Thumbs down: A big settlement with no admissions in Sonoma Valley Bank collapse

It's a familiar scenario: Federal regulators seize an insolvent bank and sell its assets, file a complaint and eventually negotiate a multi-million dollar settlement, with no one admitting responsibility. Sonoma Valley Bank is the latest example.|

It’s a familiar scenario: Federal regulators seize an insolvent bank and sell its assets, file a complaint and eventually negotiate a multi-million settlement, with no one admitting responsibility for the bank’s failure, the associated losses for its shareholders or the cost of protecting insured deposits. Sonoma Valley Bank is the latest example.
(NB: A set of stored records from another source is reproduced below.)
Sc2Pd9Au [P4/mmm]
functional: DFT-r2SCAN
calculated band gap: 0.00 eV

CaTi2O4-type MgAl2O4
functional: GW (G0W0 from r²SCAN)
calculated band gap: 8.73 eV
First-principles data

PBE+D4 predicts that Bi4Se3Te3 [P2/m] (remark: doubtful: it includes the strain energy of another functional's geometry) has an E_f of -0.31 eV/atom.

revPBE gives TiAu3 [I4/mmm] (remark: doubtful: it includes the strain energy of another functional's geometry) an E_f of -0.29 eV/atom.

LDA gives a sheet of 3R-MoS2 [R3m] (1 layer) (remark: doubtful: it includes the strain energy of another functional's geometry) an E_f of -1.04 eV/atom.

In the lab, VO2 (P42/mnm) shows a formation enthalpy of -2.46 eV/atom (tetragonal). RPBE predicts that rutile VO2 (remark: doubtful: it includes the strain energy of another functional's geometry) has an E_f of -2.12 eV/atom.

GGA-PBEsol predicts that TaNbAsP [Imm2] has an E_f of -0.86 eV/atom.

When NaMgF3 (Pnma) is measured, the formation enthalpy is -1702 kJ/mol, or -3.527 eV/atom (powder, 298 K, precipitation calorimetry). GGA-PBE gives NaMgF3 [Pnma] (remark: doubtful: it includes the strain energy of another functional's geometry) an E_f of -3.33 eV/atom.

GGA-PBEsol gives a sheet of Sn4Mg3CdO8 an E_f of -1.54 eV/atom.

LDA gives Pb2SnTiO6 [I4/m] (remark: doubtful: it includes the strain energy of another functional's geometry) an E_f of -2.13 eV/atom.

LDA gives an isolated sheet of ordered Al0.25Ga0.75Te0.5Se0.25S0.25 (remark: doubtful: it includes the strain energy of another functional's geometry) an E_f of -0.44 eV/atom.

GGA-PBE gives PbSnSSe [R3m] (remark: doubtful: it includes the strain energy of another functional's geometry) an E_f of -0.48 eV/atom.

LDA gives an isolated sheet of SnBiSbTe4 [R3m] (1L) an E_f of -0.16 eV/atom.

PET-OMat-S (machine-learned potential) gives Mn3Ge [P6_3/mmc] an E_f of -0.10 eV/atom.

r²SCAN predicts that AgCuSn [I4/mmm] (remark: doubtful: it includes the strain energy of another functional's geometry) has an E_f of 0.10 eV/atom.

BLYP predicts that Pt3NiSi4 [P21/m] (remark: doubtful: it includes the strain energy of another functional's geometry) has an E_f of -0.40 eV/atom.

rSCAN gives Mg2Sc2AlGaO8 [Pm] (remark: doubtful: it includes the strain energy of another functional's geometry) an E_f of -3.23 eV/atom.

PET-OMat-S (machine-learned potential) predicts that HfZrTi2Si4Ge4 [P2] has an E_f of -0.46 eV/atom.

{"formula": "hexagonal CaPd4Ga6", "sg": "No. 187", "xc": "DFT-r2SCAN", "formation energy [eV/atom]": -0.60}
{"formula": "tetragonal ZrTiPd", "sg": "No. 107", "xc": "DFT-PBEsol", "remark": "without LO-TO splitting", "highest zone-center phonon [cm-1]": 269}
{"formula": "tetragonal Sn2HgS3", "sg": "No. 139", "case": "(001) facet, 17.7 Å thick", "xc": "DFT-PBEsol", "calculated band gap [eV]": 0.00}
{"formula": "rhombohedral OsTlO3", "sg": "No. 148", "xc": "DFT-HSE06", "calculated smallest direct gap [eV]": 0.351}
{"formula": "monoclinic wolframite scandium orthoniobate", "case": "Ca at the Sc position, site fraction 1/4", "xc": "DFT (LDA)", "net spin moment of the cell [μB]": 0.964, "largest spin moment on one atom [μB]": 0.074}
{"formula": "tetragonal RuPt4Pd3", "sg": "No. 139", "xc": "r2SCAN+SOC", "density of states within about 0.4 eV of the Fermi level [states/eV per atom]": 1.324}
{"formula": "orthorhombic Hf2V2C3N", "sg": "No. 47", "case": "neutral vanadium vacancy (next to 4 C and 2 N), relative to the pure elements, supercell of 32 atoms", "xc": "DFT-r2SCAN", "formation energy [eV]": 3.44}
{"formula": "trigonal TaMoCN", "sg": "No. 164", "case": "P at the C position, site fraction 1/8", "xc": "DFT-r2SCAN", "lattice constant a [Å]": 2.964, "lattice constant c [Å]": 11.61, "mean distance from the doped site to its 6 nearest neighbours [Å]": 2.377, "change in volume per atom [%]": 2.703}
{"formula": "orthorhombic RhIn5", "sg": "No. 51", "case": "Ag at the In position (site 1 of 4), site fraction 1/20", "xc": "DFT-PBEsol", "density of states within about 0.4 eV of the Fermi level [states/eV per atom]": 0.372}
{"formula": "cubic CaLa3Se4", "sg": "No. 221", "xc": "MVS", "density of states within about 0.4 eV of the Fermi level [states/eV per atom]": 0.504}
{"formula": "HfZrCSi", "case": "(110) film, about 12 Å thick (on the ordered crystal's own axes), with Ti for the outermost Si", "xc": "DFT-HSE06", "density of states within about 0.2 eV of the Fermi level [states/eV per atom]": 0.296, "spin polarisation near the Fermi level [%]": -33.69, "largest spin moment on one atom [μB]": 1.772}
{"formula": "monoclinic RbTi5Se8", "sg": "No. 12", "xc": "HSE12s", "density of states within about 0.4 eV of the Fermi level [states/eV per atom]": 0.352}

cobalt palladium silicide (CoPd<sub>2</sub>Si<sub>6</sub>) in Immm, orthorhombic was studied in DFT (PBEsol), where its density of states at the Fermi level equals 0.186 states/eV per atom.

DFT results

DFT (r2SCAN) predicts that β-Al9Mn3Si has a formation energy of -0.23 eV atom⁻¹. revTPSS gives La2PtZn (P21/m, No. 11) a crystallographic density D_x of 8.77 g/cc and a density of states at the Fermi energy of 0.84 per eV per atom. DFT (r2SCAN) predicts that Al2CS (P-4m2, No. 115) has a crystallographic density D_x of 2.68 g/cc and a cohesive energy of the solid of 5.11 eV atom⁻¹. r2SCAN+DMFT at 600 K with a fixed double counting, paramagnetic gives HfZr2Ni (Cmcm) (double counting: fixed, bands: r2scan, kelvin: 600) a calculated paramagnetic-phase band gap from dynamical mean-field theory of 0.0 eV and a correlation-induced mass enhancement calculated with DMFT of 1.02. DFT (r2SCAN) gives Fe2Si (diiron silicide) (P-3m1, No. 164) a largest local moment of 2.82 μB, a μ_0M_s of 0.00 T, an absolute spin polarisation at the Fermi level of 0.00 % and an energy of the lowest non-ferromagnetic order relative to the ferromagnetic state of -26 meV per magnetic atom. hybrid DFT (HSE06) gives AlCuS4Zn2 (I-42m, No. 121) a calculated smallest direct band-gap energy E_g,dir of 3.09 eV. DFT (r2SCAN) predicts that CaHfN2 (R-3m, No. 166) has an average volume per atom of 13.0 Å³/atom. r2SCAN+DMFT at 600 K with a fixed double counting, paramagnetic predicts that MnSi2Zr (Immm, No. 71) has a calculated paramagnetic-phase band gap from dynamical mean-field theory of 0.0 eV, a highest DMFT-calculated instantaneous local moment along the quantization axis of 2.14 μB and a largest long-lived local moment along one axis in paramagnetic DMFT of 1.00 μB. r2SCAN+rVV10 gives the (11-29) facet of ScI3 (scandium iodide) (R-3, No. 148) a specific surface energy of 0.25 J m-2. diffusion Monte Carlo on cohesion (with LDA's fixed nodes, against r2SCAN+rVV10) gives Sb2Se5 (antimony pentaselenide) (Fdd2, No. 43) a cohesive energy correction ΔE_coh from diffusion quantum Monte Carlo of -0.19 eV atom⁻¹. DFT (r2SCAN) predicts that Al2Fe3 (R-3m, No. 166) has an average volume per atom of 13.6 Å³/atom. the relaxation of a second structure type (r2SCAN) gives NaCl-type cerium antimonide a change in DFT band gap on going to the zinc-blende structure of 0.84 eV and a (V_ZB − V_initial)/V_initial of 35.9 %. r2SCAN+U gives CuMnO4V (Cmcm, No. 63) a calculated E_g of 1.83 eV. DFT (r2SCAN) gives the (12-1) facet of CaNi2O6Pr (P21/m, No. 11) a specific surface energy of 1.26 J m-2. DFT (r2SCAN) predicts that B2V3 (P4/mbm, No. 127) has an average volume per atom of 9.8 Å³/atom. In the lab, it shows a volume of 10.02 Å³/atom (diffraction). AFQMC on cohesion (with the RPA's size correction) gives AsBeLiO4 (I-4, No. 82) an AFQMC cohesive energy of 4.94 eV atom⁻¹ and a fraction of the cohesive energy due to electron correlation of 38 %.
diffusion of the Ni vacancy in bulk MnP-type NiSi / DFT-r2SCAN (remark: not checked against measurements) / migration barrier: 2.12 eV
Zr adatom on Al-terminated D023 Al3Zr(001), ideal cut, lowest-energy termination / DFT-r2SCAN (remark: this method missed its lab check on pure metals' adatoms; its lowest form is Zr on Al's site plus Al adatom; uses lower magnetic states in which it wasn't relaxed; this ideal face wouldn't be stable in equilibrium) / migration barrier: 2.06 eV / activation energy of diffusion, formation plus migration (stoichiometric crystal at 300 °C): 2.99 eV / saddle-point energy relative to the unreconstructed defect: 0.96 eV
diffusion of the Cu self-interstitial along the (101)[010] symmetric tilt grain boundary in θ-CuAl2 / DFT-PBEsol (remark: not checked against measurements; a lower structure of the clean boundary exists) / migration barrier (along [010]): 0.92 eV / migration barrier (along [-101]): 0.92 eV / migration barrier in the easiest direction minus the bulk's: 0.24 eV / migration barrier in the easiest direction minus the bulk's, plus the segregation energy: -0.55 eV
single Ca adatom on the Ca-terminated (100) surface of C15-Al2Ca, ideal cut, lowest-energy termination / DFT-r2SCAN (remark: this method missed its lab check on pure metals' adatoms; uses lower magnetic states in which it wasn't relaxed; this ideal face wouldn't be stable in equilibrium) / migration barrier (along the slower of two perpendicular surface axes): 0.58 eV / activation energy of diffusion, formation plus migration (along the slower of two perpendicular surface axes, stoichiometric crystal at 300 °C): 1.33 eV / migration barrier (along the faster of two perpendicular surface axes): 0.55 eV / activation energy of diffusion, formation plus migration (along the faster of two perpendicular surface axes, stoichiometric crystal at 300 °C): 1.31 eV
diffusion of the O vacancy along the Σ13 (510)[001] symmetric tilt grain boundary in rock-salt MgO, charge 0 / DFT-HSE06 (remark: not checked against measurements; not relaxed in its magnetic state) / migration barrier (along [001]): 3.30 eV / migration barrier (along [1-50]): 3.76 eV / migration barrier in the easiest direction minus the bulk's: -1.45 eV / migration barrier in the easiest direction minus the bulk's, plus the segregation energy: -2.10 eV
Rh2Si (space group Pnma), Rh on Si's site paired with one Si vacancy / DFT-PBEsol (remark: the same calculation in r2SCAN missed its lab check on diffusion in compounds; a lower path may exist) / migration barrier (along a): 2.72 eV / activation energy of diffusion, formation plus migration (along a, stoichiometric crystal at 300 °C): 5.87 eV / migration barrier counted from the lowest metastable state on its path (along a): 2.63 eV / migration barrier (along b): 2.57 eV / activation energy of diffusion, formation plus migration (along b, stoichiometric crystal at 300 °C): 5.72 eV / migration barrier (along c): 3.01 eV
ZrSi2 (space group Cmcm), Zr-Si divacancy / DFT-r2SCAN (remark: this method missed its lab check on diffusion in compounds; a lower path may exist) / migration barrier (along a): 2.31 eV / activation energy of diffusion, formation plus migration (along a, stoichiometric crystal at 300 °C): 4.73 eV / migration barrier (along c): 2.28 eV / activation energy of diffusion, formation plus migration (along c, stoichiometric crystal at 300 °C): 4.70 eV
trigonal niobium subnitride (space group P-31m), Nb vacancy hopping, self-diffusion / DFT-r2SCAN (remark: not checked against measurements; activation energies built on it missed their lab check) / migration barrier (within the (001) plane): 3.12 eV / upper bound on the migration barrier (in all three dimensions): 3.76 eV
Calculated properties

PtGeTe (P213), carriers: electrons | HSE06 with spin-orbit coupling where it matters, at 300 K | electron density-of-states effective mass (HSE06) 1.38 m0
B1 C1 F4 N1 O3 (Cm) | r²SCAN+rVV10 | magnetization M 0.00 μB per atom
Al6 Mg5 O14 (C2/m) | r2SCAN | density ρ 3.58 g cm⁻³ | formation energy with respect to competing phases 45 meV/atom | energy of cohesion 5.96 eV atom⁻¹
Cd1 Ge1 Li3 P3 (13-1) (Cc) | r2SCAN (remark: may be polar) | surface formation energy 0.65 J/m^2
crystal, symmetry, system, functional, remark, result, experiment
RbIrS2, "R-3m, no. 166", -, WC, -, volume 20.5 Å³/atom, -
ZrTi2Mo, "P4/mmm, no. 123", -, PET-OMat-S (machine-learned potential), -, volume 18.2 Å³/atom, -
BaPdSiGe2, "Fmm2, no. 42", -, WC, -, volume 20.7 Å³/atom, -
ScGaAlN3, "P3m1, no. 156", -1.5% (0001) biaxial strain, PET-MAD-S 1.6 (machine-learned potential), -, volume 9.4 Å³/atom, -
Ga3AlPAs3, "Pmm2, no. 25", +0.5% (001) biaxial strain, revM06, -, calculated smallest direct gap 3.249 eV, -
Cu2VS4, "P-42m, no. 111", -, mBEEF, doubtful: it includes the strain energy of another functional's geometry, formation energy -0.52 eV/atom, -
WTiSi3C5, "P3m1, no. 156", -1.6% [11-20] uniaxial strain, hybrid DFT (HSE06), "doubtful: the cells may differ in a second way, such as a distortion that only some of them made, so their differences needn't come from the stated change", "density of states within about 0.2 eV of the Fermi level 0.138 states/eV per atom; energy relative to the unstrained cell -0.635 meV/atom; uniaxial stress, positive in tension -4.198 GPa", -
t-selenium, -, under an applied pressure of 4 GPa, DFT (LDA), -, volume 21.0 Å³/atom, Se (P3121) at ambient pressure: volume 26.10 Å³/atom (diffraction)
platinum digermanide, "Fm-3m, no. 225", lattice parameters set to PtSn2 values, optB86b-vdW, -, density of states within about 0.2 eV of the Fermi level 0.576 states/eV per atom; mean Fermi velocity 6.971 10⁵ m/s, -
Zn2Sn2Se3Te, "Cm, no. 8", -, DFT (PBEsol), -, formation energy -0.36 eV/atom, -
Al5N2PAs2, Cm, -, hybrid DFT (HSE06), -, calculated band gap 1.39 eV, -
cubic calcium zirconium oxide, "Pm-3m, no. 221", -, hybrid DFT (HSE06), -, density 4.312 g/cm³; mean distance to the nearest neighbour 2.221 Å; lattice constant a 4.102 Å; mean distance from the Zr site to its 6 nearest neighbours 2.051 Å, "a = 4.02 Å (diffraction); CaZrO3 (perovskite type, Pnma): density 4.621 g/cm³ (X-ray cell volume)"
full-Heusler ScCo2Sn, -, -1.5% (001) biaxial strain, r2SCAN+SOC, -, net magnetic moment 0.28 μB/atom, unstrained ScCo2Sn (Fm-3m): saturation moment per atom 0.255 μB (at 4.2 or 5 K)
fluorite CdF2, Fm-3m, -, DFT (LDA), -, shear modulus (Hill average) 36.61 GPa; Young's modulus (Hill average) 100.3 GPa; elastic constant C11 204.7 GPa; elastic constant C12 90.53 GPa; elastic constant C44 26.98 GPa, "shear modulus 33 GPa, C11 184 GPa (cubic), C12 67 GPa (cubic), C44 22 GPa (fluorite, single crystal, 295 K)"
GaSeI, "C2/m, no. 12", -, DFT (LDA), without LO-TO splitting, highest zone-center phonon frequency 280 cm-1, -
TlSbTeO6, "P312, no. 149", "+2% (0001) biaxial strain, out-of-plane dimension fixed", hybrid DFT (HSE06), -, calculated smallest direct gap 2.857 eV, -
TiMo, Fd-3m, -, r2SCAN-L, -, calculated band gap 0.00 eV, -
nickel monosulfide, "R-3m, no. 166", -, BEEF-vdW, -, volume 17.3 Å³/atom, NiS (R3m): volume 13.96 Å³/atom (diffraction)
PbBiO2F, "P21/m, no. 11", "+1.5% strain along the [001] axis, no transverse cell relaxation", SevenNet-l3i5 (machine-learned potential), -, "energy relative to the unstrained cell 0.808 meV/atom; uniaxial stress, positive in tension 0.834 GPa", -
Ga2Al2NSb3, Cm, -, PET-OMat-S (machine-learned potential), -, lowest optical phonon at the zone centre (negative if imaginary) 38.09 cm⁻¹, -
Ca4Cd, "I4/m, no. 87", -, DFT (PBEsol), -, volume 35.2 Å³/atom, -
Ge2N2O, "Cmc21, no. 36", -0.8% (001) biaxial strain, DFT (PBEsol), -, "energy relative to the unstrained cell 1.026 meV/atom; mean in-plane stress, positive in tension -1.491 GPa", -
RbCsNa2SeS, "Imm2, no. 44", -, DD-r2SCANH, -, calculated band gap 4.28 eV, -
PbCd5Se6, "C2/m, no. 12", lattice parameters set to PbSn5Se6 values, SevenNet-l3i5 (machine-learned potential), "doubtful: a control may not isolate what it is meant to, or may not be quite as described; without LO-TO splitting", highest zone-center phonon frequency 159 cm-1, -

With losses mounting from nonperforming commercial real estate loans and having failed to find new investors, the bank was shut down in 2010 with its remaining assets sold to Westamerica Bank. Shareholders lost an estimated $70 million and the federal government, which had given bailout money to the bank, lost $20 million, according to news accounts.

As Staff Writer Paul Payne reported, three former bank officers have agreed to a $5.4 million settlement with the Federal Deposit Insurance Corp., which initially asked for $12 million. No one admitted any wrongdoing, but two of the former bank officers are awaiting trial in a criminal case involving $55 million in bad loans that contributed to the bank’s demise.